In Second Temple theology, which Jesus occupied and addressed, “paradise” denoted the abode of the righteous after death (hadēs), as distinguished from the final state. Paradise is where the righteous enjoy conscious communion with Christ in the presence of God, awaiting the resurrection of the body and the final consummation.

We do know "today you will be with me in Paradise," and similar statements.

And what is it that we know from this, exactly? Whatever your answer, it should take seriously the statement Jesus made to Mary Magdalene: “I have not yet ascended to my Father.” Need I remind you that this was Sunday morning? That is, two days later.

Therefore, the paradise which the thief entered “today” must refer to the intermediate state, not the eternal reward that awaits believers, which is after the resurrection. Believers who die are with Christ immediately in paradise, the blessed intermediate state of the righteous dead—awaiting the resurrection of the body and the renewal of all things.

- _What to do_
Decide whether each of these statements agrees with the text on the meaning of "paradise," answering yes or no and quoting the words that settle it: (a) Jesus told Mary Magdalene that he had already ascended to his Father. (b) The paradise that the thief entered must refer to the intermediate state. (c) The eternal reward that awaits believers comes before the resurrection.

- _Supplied information_
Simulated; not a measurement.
{"formula": "C4H10CuN12", "space_group": "P2_1/c", "property": "refractive index and optical absorption", "method": {"name": "r²SCAN+rVV10 by independent particles, moved to HSE06's gap, without excitons, local fields, phonons or spin–orbit coupling", "program": "dft", "known_error": "We have no test on magnets, and in our tests on 54 other crystals with direct gaps over 1.2 eV, it missed the refractive index measured below the gap by 3% on average."}, "notes": ["In a magnet one shift for all transitions is crude, and those within an ion's own shell, which colour many such crystals, are missing. Local fields, which are strong in a molecule or a molecular ion, would lower the index most along its bonds, and can halve the birefringence.", "The onsets share the error of HSE06's gap. In our tests on 44 magnetic insulators of 3d metals, HSE06 missed the measured gap, mostly an edge of absorption, by 0.7 eV on average, and was usually too wide.", "Coordinates of k are in the reciprocal axes of the conventional cell.", "The remaining notes are on the crystal's structure and ground state.", "Without a U, the gap in r²SCAN+rVV10 of a compound with moments on an open d shell can be several times too narrow.", "r²SCAN+rVV10 can choose the wrong magnetic order, or give one to a crystal that really has none."], "caution": "The crystal's structure or ground state is in some doubt; see the notes after the results.", "values": {"refractive_index_at_long_wavelengths": 1.75, "electronic_permittivity": 3.06, "refractive_index_at_589_nm": 1.78, "refractive_index_at_589_nm_by_polarisation": {"at 21° from c": 1.61, "along b": 1.85, "at 22° from a": 1.86}, "birefringence_at_long_wavelengths": 0.241, "birefringence_at_589_nm": 0.253, "abbe_number": 35, "onset_of_direct_absorption_at_1_per_μm_eV": 3.58, "onset_above_band_gap_eV": 0.09, "onset_of_direct_absorption_at_10_per_μm_eV": 5.21, "direct_absorption_at_589_nm_per_μm": 0, "efficiency_of_an_ideal_solar_cell_0.5_μm_thick_by_direct_absorption_percent": 0.8}, "structure": {"cell": {"a": 6.148, "b": 9.767, "c": 7.637, "beta": 91.58}, "sites": [["Cu", "2a", 0, 0, 0], ["C", "4e", 0.0375, 0.2466, 0.6582], ["C", "4e", 0.252, 0.6103, 0.9762], ["N", "4e", 0.1565, 0.1514, 0.7404], ["N", "4e", 0.1491, 0.1371, 0.1405], ["N", "4e", 0.1773, 0.7376, 0.8953], ["N", "4e", 0.2465, 0.6402, 0.4861], ["N", "4e", 0.3508, 0.2138, 0.772], ["N", "4e", 0.3474, 0.1614, 0.2132], ["H", "4e", 0.1946, 0.5993, 0.1098], ["H", "4e", 0.1894, 0.5257, 0.8973], ["H", "4e", 0.3071, 0.6677, 0.6078], ["H", "4e", 0.3781, 0.6049, 0.4192], ["H", "4e", 0.4287, 0.6083, 0.9774]], "relaxed_in": "r²SCAN+rVV10", "starting_structure": "a measured one from the Crystallography Open Database"}, "ground_state": {"method": "r²SCAN+rVV10", "program": "dft", "energy_above_hull_meV_per_atom": 300, "magnetic_order": "ferromagnetic", "kind_of_order_is_decided_in_this_method": false}, "notes_on_the_results": {"notes": ["Every transition is moved up by 1.67 eV, which makes the least direct gap 3.58 eV, as in HSE06. The band gap in HSE06 is 3.50 eV, and without a phonon or the flip of a spin nothing is absorbed between the two.", "The transition across r²SCAN+rVV10's least direct gap, at the zone-boundary point k = (0.5, 0, 0), is weak: its Kane energy 2|p|²/m is 0.11 eV, as a mean over polarisations. The first transition at that point whose mean Kane energy is 1 eV or more lies 2.77 eV higher.", "The polarisations' onsets lie close together: their spread, from where one reaches 1 per μm to where all do, is 0.05 eV.", "Up to 11 eV, the mean ε₂, smoothed by 0.1 eV, has peaks of 0.77 at 5.3 eV, 2.5 at 6.4 eV, 3.9 at 7.6 eV and 2.3 at 8.8 eV.", "The remaining notes are on the crystal's structure and ground state.", "The magnetic order is undecided, since the lowest states are too close to rank with confidence.", "The gap depends on the order: in r²SCAN+rVV10 and on the same k-points, another state, with opposed spins and no net moment, has a gap that is 0.12 eV wider."]}, "run_times": {"this_property": ["HSE06 single point with band energies (54 atoms, 24 k-points, bands at 8 k-points, spin-polarised): 88 s on 16 vCPUs (Intel Xeon).", "r²SCAN+rVV10 single point with independent-particle optics (54 atoms, 96 k-points, 48-point k-mesh for the optics, 226 bands, k·p interpolation between the k-points, spin-polarised): 91 s on 16 vCPUs (Intel Xeon).", "r²SCAN+rVV10 single point with independent-particle optics (54 atoms, 96 k-points, 1 k-point for the optics, 68 empty bands, spin-polarised): 3.7 min on 16 vCPUs (Intel Xeon).", "Together these used 1.8 vCPU-hours."]}}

- _Solution to this task_
(a) No: "I have not yet ascended to my Father." (b) Yes: "the paradise which the thief entered “today” must refer to the intermediate state". (c) No: "the eternal reward that awaits believers, which is after the resurrection".